The Cornell Department of Entomology sold over 2,000 tickets to its annual insect fair, Insectapalooza, Saturday in Comstock Hall, according to Stephanie Westmiller, administrative assistant in the Department of Entomology.
The entomology department started planning for the event in September, according to Ethan Degner grad.
Degner called the fair “a science outreach event for entomology” that aims to teach the public about the importance of insects. There were at least 14 exhibits “for children and adults alike,” including a new addition this year — the ant farm.
“The ant farm was lent to us by hobbyist and undergraduate architecture student, Daniel Tompkins,” he said.
Degner said the two most popular exhibits were the butterfly room and the arthropod zoo, calling their subjects “big and charismatic insects.” He added that the department doubled the amount of butterflies in the butterfly room this year.
“Attendees enjoyed the opportunity to be interactive with the butterflies,” said Juan Silva grad.
“I think the goal of showing people the butterfly room was to encourage the conservation and biodiversity of remarkable lepidopteran species.”

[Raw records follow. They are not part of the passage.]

HfZnN2 (I-42d), +2.4% biaxial (001) strain at constant perpendicular cell length by GW (G0W0@HSE06) -> calculated VBM–CBM gap 3.43 eV
Ti2TaC2N (P3m1) by HSE -> calculated VBM–CBM gap 0.00 eV
ordered Hf0.5Zr0.5S2 (P2/m), -2.4% biaxial (001) strain at constant perpendicular cell length by HSE06+D3(BJ) -> calculated VBM–CBM gap 1.42 eV
ordered Ti2CoAl1.5Ga1.5 (I4/mmm) by HSE -> calculated VBM–CBM gap 0.00 eV
Cs2Al2As2S (C2/m), at 6 GPa by HSE -> calculated VBM–CBM gap 2.17 eV
Pt3Ba2 (P-3m1) by HSE -> calculated VBM–CBM gap 0.00 eV
Al4CaAs4Se (R3m) by optB88-vdW -> calculated VBM–CBM gap 1.11 eV
Sr3OSe2 (P-3m1), in the unit cell of Sr3OS2 by WC -> calculated VBM–CBM gap 1.79 eV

Computed values

Ca3Al3N5 (10-1) surface (space group P-1) by r²SCAN -> ionization energy 3.34 eV
InSiS3 (0001) surface (space group P-31m) by r2SCAN+rVV10 -> ionization energy 6.54 eV
LiHf2N3 (001) surface (space group Cmcm) by r²SCAN -> ionization energy 4.73 eV
SrGa2Te4 (011) surface (space group Cccm) by r²SCAN -> ionization energy 5.71 eV
Y2FeCrO6 (21-1) surface (space group P21/c) by r²SCAN -> ionization energy 5.27 eV
BaTi2O5 (100) surface (space group Pnma) by r²SCAN -> ionization energy 4.95 eV
Rb2HgAsI6 (111) surface (space group Fm-3m) by r2SCAN+rVV10 -> ionization energy 5.75 eV
KC2O2N5 (10-3) surface (space group P21/c) by r²SCAN -> ionization energy 6.34 eV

First-principles data

We ran r2SCAN + Landauer transport on B at the Σ11 (113)[1-10] symmetric tilt grain boundary in bcc Mo (interstitial, 3.04 solute atoms per nm²) (remark: this method missed its lab check on pure metals' clean boundaries; may not be converged) and found that its specific resistance added to the clean boundary's is 0.074 fΩ m², its specific resistance is 0.932 fΩ m², its mean electron reflection probability is 53.2 % and its Landauer conductance per area is 0.5708 ×10¹⁵ S/m². We ran PBEsol + Landauer transport on N at the asymmetric 52.2° grain boundary (3 -4 0)/(2 -11 10) (Σ75) in fcc Cu (lowest arrangement found, 2.09 solute atoms per nm²) (remark: the same calculation in r2SCAN missed its lab check on pure metals' clean boundaries) and found that its specific resistance added to the clean boundary's is 0.207 fΩ m², its specific resistance is 0.402 fΩ m², its mean electron reflection probability is 32.0 % and its Landauer conductance per area is 0.7952 ×10¹⁵ S/m².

DFT results

1. monoclinic In₃MgBa₂ (#8), -0.75% biaxial strain in the (001) plane: hybrid DFT (HSE06) density of states within about 0.2 eV of the Fermi level 0.410 states/eV per atom, energy relative to the unstrained cell 0.850 meV/atom, mean in-plane stress, positive in tension -0.561 GPa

Computed values

Crystal	Space group	System	Theory	Result	experiment
Cu5Ni4	I4/mmm	-	mTASK	DOS within ~0.2 eV of E_F 0.707 states/eV per atom; spin polarization around the Fermi energy -63.16 %; largest atomic spin magnetic moment 0.660 Bohr magnetons	-
RuCo2Ni	Cm	+1.5% shear strain between [100] and [010]	rSCAN	DOS within ~0.2 eV of E_F 1.045 states/eV per atom; Fermi velocity averaged over the Fermi surface 2.815 10⁵ m/s; spin polarization around the Fermi energy -35.08 %; largest atomic spin magnetic moment 1.918 Bohr magnetons	-
Ni2IrCoSi4	Pmm2	-	PBEsol	DOS within ~0.2 eV of E_F 0.331 states/eV per atom; spin polarization around the Fermi energy -15.27 %; largest atomic spin magnetic moment 0.237 Bohr magnetons	-
VSiP	P4/nmm	-	HSE12s	DOS within ~0.2 eV of E_F 0.103 states/eV per atom	-
L12-ordered PtFe3	-	120° magnetically ordered state	WC	DOS within ~0.2 eV of E_F 2.296 states/eV per atom; Fermi velocity averaged over the Fermi surface 1.181 10⁵ m/s; largest atomic spin magnetic moment 2.202 Bohr magnetons; energy relative to the FM-initialized state 169.5 meV per Fe atom	PtFe3 (Pm-3m): ordered moment = 2.7 μB (for Fe)
InCu2Co3	C2/m	-	SOGGA11	DOS within ~0.2 eV of E_F 1.464 states/eV per atom; spin polarization around the Fermi energy -76.85 %; largest atomic spin magnetic moment 1.449 Bohr magnetons	-
GaMn3Hf2	R-3m	pressurized to 20 GPa	PBEsol	DOS within ~0.2 eV of E_F 0.878 states/eV per atom	-
CrMnBa2O6	Fm-3m	pressurized to 10 GPa	PBEsol	DOS within ~0.2 eV of E_F 0.764 states/eV per atom; spin polarization around the Fermi energy 73.40 %; largest atomic spin magnetic moment 2.522 Bohr magnetons	-
WVCN	P3m1	-1.6% [1-100] uniaxial strain	LDA	DOS within ~0.2 eV of E_F 0.552 states/eV per atom	-
Re4W2Ta	I4mm	-	r2SCAN+rVV10	DOS within ~0.2 eV of E_F 0.715 states/eV per atom	-
MoN	P63/mmc	+3% shear strain between [0001] and [11-20]	HSE06	DOS within ~0.2 eV of E_F 0.277 states/eV per atom; total energy per atom referenced to zero strain 7.495 meV atom⁻¹; shear stress 8.066 GPa	-
ScPt5As	P4/mmm	-	rMS-RPBEl	DOS within ~0.2 eV of E_F 0.230 states/eV per atom	-
Ag2B	P63/mmc	-	PBEsol	DOS within ~0.2 eV of E_F 0.350 states/eV per atom; G_H 38.20 GPa; E_VRH 104.2 GPa; elastic stiffness constant C11 154.9 GPa; elastic stiffness constant C12 97.75 GPa; elastic stiffness constant C13 119.2 GPa	-
Ga2ZnY	P4/nmm	-	PBEsol	DOS within ~0.2 eV of E_F 0.490 states/eV per atom	-
IrAgCo4	P4/mmm	-	SCAN	DOS within ~0.2 eV of E_F 0.862 states/eV per atom; spin polarization around the Fermi energy -39.81 %; largest atomic spin magnetic moment 1.956 Bohr magnetons	-
B11 AuTi	P4/nmm	+2% equibiaxial strain in (001), other strain components zero	r²SCAN	DOS within ~0.2 eV of E_F 0.532 states/eV per atom; Fermi velocity averaged over the Fermi surface 3.992 10⁵ m/s; total energy per atom referenced to zero strain 12.41 meV atom⁻¹; mean in-plane stress σ_∥ (positive = tensile) 5.988 GPa	-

Degner explained that many of the insects, such as cockroaches, mosquitoes and ladybugs, are maintained as “educational tools” or for research projects at the University. Others, like the butterflies, are “brought specially for the event.”
“Honestly, I think [Insectapalooza] was a huge success,” Degner said. “We had an excellent pool of volunteers that donated their time, energy and expertise to make this a success. I estimate that we had between 150 and 200 volunteers total.”
Judy Ptak, an Ithaca resident, said she attends Insectapalooza every year with her four grandchildren. “The event is very informative and [my grandchildren] have a great time,” she said.